I've been a little stuck for inspiration lately. Or maybe there's actually too much, and it's focus that I really lack. Or maybe it's just procrastination leading me to wander the web at the expense of getting anything done. Or maybe there are too many decisions to make. Or maybe those decisions could be expensive and risky. Or maybe they won't lead me where I want to go. Or maybe I don't know what I want. Or maybe I do know but don't know how to achieve it.

Does every parent face this kind of dilemma when their children reach that terrifying point of entering full-time education? Within the next two weeks both the Brown-eyed Girl and Little Boy Blue will set out every morning and won't be back until dinnertime. What an expanse of time to fill! And it would be very easy to fill it with pointless procrastination, temptingly so.

I do have a plan, I'm going to join a driving school and work to finally get a driving license. So that will fill mornings. But that will last a month and then what? What do I want to do? What do I want to be when I grow up?

I do have the answer to those questions but I lack a method to achieve them, hence all the wavering indecision. And of course there is the fear of the unknown, the worry about the risks, the courage I need to gather to progress.

One thing is certain, the spinning in circles really has to stop. It's time to take a step in any direction. I can always turn back if it's not the direction I want to be going in, can't I, can't I?

Tuesday, August 11, 2009

Budding Artists

When I wrote a month or so ago about visiting the sculpture exhibition in Cimenlik Castle I really didn't imagine the next exhibition there would be my daughters! We got a phone call last week to invite us to the opening of the Cocuklar Evi Troy Project in the Muavenet-i Milliye Exhibition Hall in the castle grounds. The mayor strolled around a walking tour of Canakkale opening exhibitions as he went.The Troy Festival in Canakkale this year is mainly centred on several exhibitions like this in various locations around town. Previous years involved a lot of folk dancing from Eastern Europe but a reduction in funding meant that there isn't so much dancing at the crossroads this year.

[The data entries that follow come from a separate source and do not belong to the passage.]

Calculated properties

molybdic oxide (MoO$_3$) [P2$_1$2$_1$2$_1$] by DFT-HSE06 → net spin moment 0.00 μ_B/atom
CsCdSb [P4/nmm] by DFT-r2SCAN → calculated density 5.47 g/cm3, E$_{compound}$ − E$_{competing}$ phases -68 meV atom⁻¹, cohesive energy 1.96 eV/atom, electronic density of states at the Fermi level N(E$_F$) 0.10 per eV per atom
silicon dioxide (SiO$_2$) [C2], (001)-oriented surface by DFT-r2SCAN (remark: may be polar) → γ$_{surf}$ 1.44 J m⁻² [experiment: SiO2 (phase not stated): mean surface energy 0.287 J/m² (surface free energy in vacuo)]
Cu$_4$MgNb$_2$Te$_8$ [I$\bar{4}$m2], temperature: 600, bands: hse06, carriers: holes, doping: 19 by strained cells' stresses (r²SCAN) → longitudinal elastic constant c$_l$ (input to AMSET) 38 GPa
tricobalt phosphide (Co$_3$P) [P4/nmm] by DFT-r2SCAN → K$_0$ 219 GPa
Sr3Ti3O8 [Pmma] by r²SCAN+DMFT at 600 K with no U on the anions, paramagnetic → DMFT energy of the lowest plasmon for the most conductive or the average polarisation 1.90 eV
TiVB$_4$ [P6/mmm] by DFT-r2SCAN → ρ(300 K) 11.3 μΩ-cm
GeSiC$_2$ [P3m1], carriers: holes by PBEsol, with HSE06's band energies → μ$_p$ along the axis of maximum hole mobility, from full matrix elements 240 cm²/(V s), μ$_p$ in the basal plane of a uniaxial (tetragonal, trigonal or hexagonal) crystal 240 cm²/(V s), μ$_p$ ∥ c (uniaxial crystal) 160 cm²/(V s), product of the hole mobility and the 3/2 power of the relative DOS effective mass 240 cm²/(V s), hole transport relaxation time τ$_h$ 110 fs, abs(S) at n$_h$ = 10¹⁸ cm⁻³ (same model) 470 μV/K
Mg$_4$HfN$_4$ [P$\bar{1}$] by DD-RSH-CAM with spin-orbit coupling → calculated band gap 2.82 eV
Sr$_2$Mg(BO$_3$)$_2$ [R$\bar{3}$m] by r²SCAN+rVV10 → net spin moment 0.00 μ_B/atom
Hg3WO4 [C2/c], temperature: 600, bands: hse06, carriers: holes, doping: 19 by phonons at Γ and the response to a field (r²SCAN+U) → total (electronic + ionic) dielectric constant passed to AMSET 23.0, effective POP energy 27 meV
Ta2NbB2 [P4/mbm], (301) surface by DFT-r2SCAN → γ$_{surf}$ 3.39 J m⁻²
PdSi$_3$P$_4$ [I$\bar{4}$2m] by DFT-HSE06 → calculated minimum vertical gap between the valence and conduction bands 1.25 eV
ThSb$_2$O$_7$ [Imma], wavelength: 248, thickness: 2000, diameter: 80, bias: 5, gap: HSE06, bands: semilocal, electron mobility: 65, hole mobility: 2.8 by a photodiode's simulation (drift-diffusion from r²SCAN and HSE06, with an input set by hand) (remark: with an input set by hand) → photodiode 3 dB bandwidth 4.10 GHz, photodiode quantum efficiency (QE) at 248 nm 100 %, bandwidth × quantum efficiency 4.10 GHz, photocurrent density at saturation 472.4 A/cm²
scandium(III) molybdate (Sc$_2$Mo$_3$O$_{12}$) [R$\bar{3}$c] by DFT-r2SCAN → calculated density 2.91 g/cm3, E$_{compound}$ − E$_{competing}$ phases -67 meV atom⁻¹, cohesive energy 6.14 eV/atom
Cr$_9$C$_7$N$_2$ [P$\bar{6}$m2] by r²SCAN, from the Fermi surface → average Drude plasma frequency 3.27 eV
zinc-blende GaP [F-43m] by DFT-r2SCAN → calculated density 4.13 g/cm3, E$_{compound}$ − E$_{competing}$ phases -459 meV atom⁻¹, cohesive energy 3.64 eV/atom [experiment: density 4130 kg/m³ (cubic -43m), cohesive energy 3.61 eV per atom (with the zero-point energy taken out)]
ZnBe$_2$O$_3$ [I$\bar{4}$m2] by DFT-r2SCAN → calculated density 4.39 g/cm3, E$_{compound}$ − E$_{competing}$ phases 91 meV atom⁻¹, cohesive energy 5.37 eV/atom
La3Cu3Sb4 [I-43d] by AMSET without the carriers' screening of phonons (r²SCAN's bands fitted to HSE06's, with spin-orbit coupling) → relative contribution of polar optical phonons to electron scattering in the pure crystal at 300 K 97 %, ratio of the maximum n-type power factor along the best axis to the worst-axis power factor at the same carrier concentration (AMSET, 300 K) 1.0, maximum n-type power factor along the best axis at 300 K (AMSET) 26.4 μW/(cm K²), AMSET n-type conductivity at 300 K for n = 10¹⁹ cm⁻³ 648 S/cm, AMSET-calculated mobility at 300 K for an electron concentration of 10¹⁹ cm⁻³ 405 cm²/(V s)
CaAl$_2$SiS$_6$ [Cmce] by DFT-r2SCAN → V/N 22.9 Å³/atom
LaAlF$_6$ [R$\bar{3}$m] by DD-r²SCANH with spin-orbit coupling → calculated band gap 12.46 eV
discandium carbide (Sc$_2$C) [P$\bar{3}$m1] by rev-vdW-DF2 → net spin moment 0.00 μ_B/atom
dipalladium silicide (Pd$_2$Si) [I4/mmm] by DFT-r2SCAN → calculated density 8.71 g/cm3, E$_{compound}$ − E$_{competing}$ phases 61 meV atom⁻¹, cohesive energy 4.91 eV/atom, electronic density of states at the Fermi level N(E$_F$) 0.36 per eV per atom [experiment: Pd2Si (Fe2P type, P-62m): density 9.589 g/cm³ (X-ray density)]
Nd2Sn2O7 [Fd-3m] by DFT-r2SCAN → formation energy -2.79 eV/atom [experiment: formation enthalpy -3061 kJ/mol (drop solution calorimetry with the oxides' enthalpies)]
NaNbO$_2$ [R3m] by DFT-r2SCAN → calculated density 5.59 g/cm3, E$_{compound}$ − E$_{competing}$ phases 27 meV atom⁻¹, cohesive energy 5.74 eV/atom
CdP2 [Pna21], temperature: 300 by Boltzmann equation in PET-MAD, on a structure that the potential relaxed and DFT didn't → coherence (tunnelling) conductivity normalised to total κ$_L$ at 300 K (BTE, MLIP force constants) 0.68 %, τ$_{4ph}$⁻¹/τ$_{tot}$⁻¹ for heat-carrying phonons at T = 300 K (machine-learned potential, Boltzmann equation) 8.1 %, phonon MFP at 50% of cumulative κ$_L$ at 300 K from the Boltzmann transport equation with an MLIP 216.2 nm, lattice contribution to the a-axis thermal conductivity at 300 K (MLFF + BTE) 7.00 W/(m·K), κ$_L$ along b at 300 K (BTE, MLIP) 7.32 W/(m·K), lattice thermal conductivity along the c axis at 300 K (BTE, MLIP) 8.00 W/(m·K) [experiment: CdP2 (P43212): thermal conductivity 15 W/(m K) (single crystal, 300 K)]
RbMoO$_3$ [Pm$\bar{3}$m] by DFT-r2SCAN → width of the transparency window above the lowest plasmon 1.06 eV, energy width of the hyperbolic regime 0.00 eV, chroma √(a*² + b*²) 66, CIE 1976 lightness (L*) 36, a* 65, b* (yellowness/blueness) -9
(10$\bar{1}$4) BaHf(BO$_3$)$_2$ surface [R$\bar{3}$] by DFT-r2SCAN → γ$_{surf}$ 0.80 J m⁻²
wurtzite beryllium telluride [P6$_3$mc], temperature: 300 by DFT-r2SCAN → κ$_L$ along c at 300 K (r2SCAN-BTE) 58.18 W/(m·K)
Mo$_3$B$_4$ [Immm], spin-orbit: if heavy by linear response in r²SCAN → r2SCAN electron-phonon coupling constant λ including any spin-orbit correction 0.85
CuHf$_4$S$_8$ [F$\bar{4}$3m] by r²SCAN+rVV10 → modulus of elasticity in shear 36 GPa, Young's modulus E 92 GPa
Fe$_3$ZnSn$_2$ [P6/mmm] by phonons alone in PBEsol, with the spins held in order, at 300 K → phonon-limited electrical resistivity at 300 K 47.35 μΩ-cm, phonon-limited electron mean free path at 300 K 4.1 nm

For the last year the whole preschool has been involved in this project, learning about Troy and its myths. The story was watered down a little, the gods were sidelined, the violence reduced and the sex left out completely. We had to read a book where the site as it is was explained from the point of view of two hedgehogs. Then we visited Troy with the author. The trip mainly involved a huge queue to get into the reconstructed horse by the gate and some of the outspoken kids told the story from the stage of the theatre. Then we sat, ate our lunch and the kids drew pictures. Back at the school they constructed a horse from their artwork and drew or constructed lots of little projects to do with Troy. The end-of-year show was a play of the story by the 5/6 year olds, with the 4/5 year olds on darbuka and the 3/4 year olds with bells on their wrists, held in the Korfmann Library downtown.